Our apartment building is turning 50 years old this year, and to celebrate, the board is throwing a party. Invitations have gone out and nearly every time I ride the elevator, someone turns to me and asks, “Are you attending the anniversary gala?”
Each time, I smile, nod and say, “Yes! My husband and I are both looking forward to it!”
The questioner is always satisfied by this answer and then goes back to sorting their mail or digging their keys out of a pocket or handbag.
However, each time I’m asked, there’s always a longer answer that wells up inside of me. It’s too much information for an elevator ride and truly, these people don’t want the long answer because they’re really just making conversation. But this is what I want to say.
This building is inextricably linked to my family history. Five generations of my family members have walked through the lobby (from my great-great Aunt Sue to my nephew Emmett). There has never not been a moment in the life of this building when I did not have a relative (or two) living here.
My grandmother lived here for more than 1/3 of her life (from 1966 to 2002) and now I’ve done the same (2002 to 2015 and still counting). My mother lived here when she was in college and you can still see traces of the orange paint she slapped on the bathroom walls during a period of mono-induced psychosis. My Uncle Wallace, who at that time was called Robbie, lived in the den when he was going to law school.

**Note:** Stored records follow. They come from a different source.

Relaxed structures: Pn-3m Cu2O(110) on F-43m InP(110)

1 cell of Cu2O(110) on 1 of InP(110), with [001] along [1-10]; the film is strained by −1.8% and −1.8% in the plane and +3.1% along its normal. The learned potential PET-MAD placed the film on the substrate, for up to three pairs of terminations. DFT then relaxed up to 6 Å on each side of the interface, with the rest of the substrate held and the rest of the film rigid, and the same atoms of each slab alone.

The strained slab of Pn-3m Cu2O(110) alone (32 Cu and 16 O atoms), relaxed in r2SCAN+rVV10:
48
Lattice="4.162 0 0 0 5.886 0 0 0 38.4" pbc="T T F"
Cu 1.275 3.534 7.699
O 3.677 3.535 8.305
O 1.597 0.592 8.438
Cu 2.768 1.953 8.563
Cu 2.767 5.116 8.563
Cu 0.586 0.591 9.952
Cu 0.326 3.534 10.019
O 3.681 0.591 11.466
Cu 2.587 2.071 11.473
O 1.471 3.534 11.475
Cu 2.587 4.997 11.473
Cu 0.49 0.588 13.015
Cu 0.491 3.531 13.016
O 1.481 0.588 14.561
Cu 2.574 2.057 14.562
O 3.66 3.532 14.561
Cu 2.573 5.005 14.56
Cu 0.491 0.588 16.107
Cu 0.49 3.531 16.107
O 3.66 0.588 17.652
Cu 2.573 2.062 17.651
O 1.481 3.531 17.652
Cu 2.574 5 17.653
Cu 0.49 0.588 19.198
Cu 0.491 3.531 19.199
O 1.481 0.588 20.744
Cu 2.574 2.057 20.744
O 3.66 3.532 20.744
Cu 2.573 5.005 20.743
Cu 0.491 0.588 22.29
Cu 0.49 3.531 22.289
O 3.66 0.588 23.835
Cu 2.573 2.062 23.834
O 1.481 3.531 23.835
Cu 2.574 5 23.835
Cu 0.49 0.588 25.38
Cu 0.491 3.531 25.381
O 1.494 0.594 26.9
Cu 2.611 2.05 26.917
O 3.689 3.537 26.932
Cu 2.609 5.022 26.912
Cu 0.358 0.586 28.354
Cu 0.559 3.534 28.47
Cu 2.762 2.171 29.823
Cu 2.763 4.895 29.83
O 3.692 0.59 30.038
O 1.593 3.533 29.965
Cu 1.276 0.593 30.722
Relaxed crystal structures

Rb2LiScSb2 (P-4m2), relaxed in r2SCAN:
{"group": "P-4m2", "cell": {"a": 4.931, "c": 8.387}, "sites": [["Li", "1a", 0, 0, 0], ["Sc", "1b", 0.5, 0.5, 0], ["Sb", "2g", 0, 0.5, 0.18], ["Rb", "2g", 0, 0.5, 0.6455]]}

RbLi2ScSb2 (P-3m1), relaxed in r2SCAN:
{"group": "P-3m1", "cell": {"a": 4.632, "c": 8.766}, "sites": [["Rb", "1a", 0, 0, 0], ["Li", "2d", "1/3", "2/3", 0.3334], ["Sc", "1b", 0, 0, 0.5], ["Sb", "2d", "1/3", "2/3", 0.6848]]}

Rb2LiScSb2 (Ibam), relaxed in r2SCAN:
{"group": "Ibam", "cell": {"a": 7.11, "b": 16.467, "c": 7.146}, "sites": [["Sc", "4a", 0, 0, 0.25], ["Li", "4b", 0.5, 0, 0.25], ["Sb", "8j", 0.236, 0.0908, 0], ["Rb", "8j", 0.2225, 0.3246, 0]]}

Rb2LiScSb2 (Pccm), relaxed in r2SCAN:
{"group": "Pccm", "cell": {"a": 7.085, "b": 8.26, "c": 7.142}, "sites": [["Sc", "2e", 0, 0, 0.25], ["Li", "2f", 0.5, 0, 0.25], ["Sb", "4q", 0.2379, 0.181, 0], ["Rb", "4q", 0.2647, 0.649, 0]]}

Throughout a big chunk of my childhood, my mom brought my sister and me to Philly each summer for a week or two (and once for seven). We slept in the den, road bikes down the hallway, and went to summer camp at 4th and Pine. You can still see the spot on the carpet where I spilled cantaloupe soup in the hallway.
I realize I’m just one cog in the larger machine of the building, but it has been instrumental in shaping me into the person I am. Of course I’m going to the party.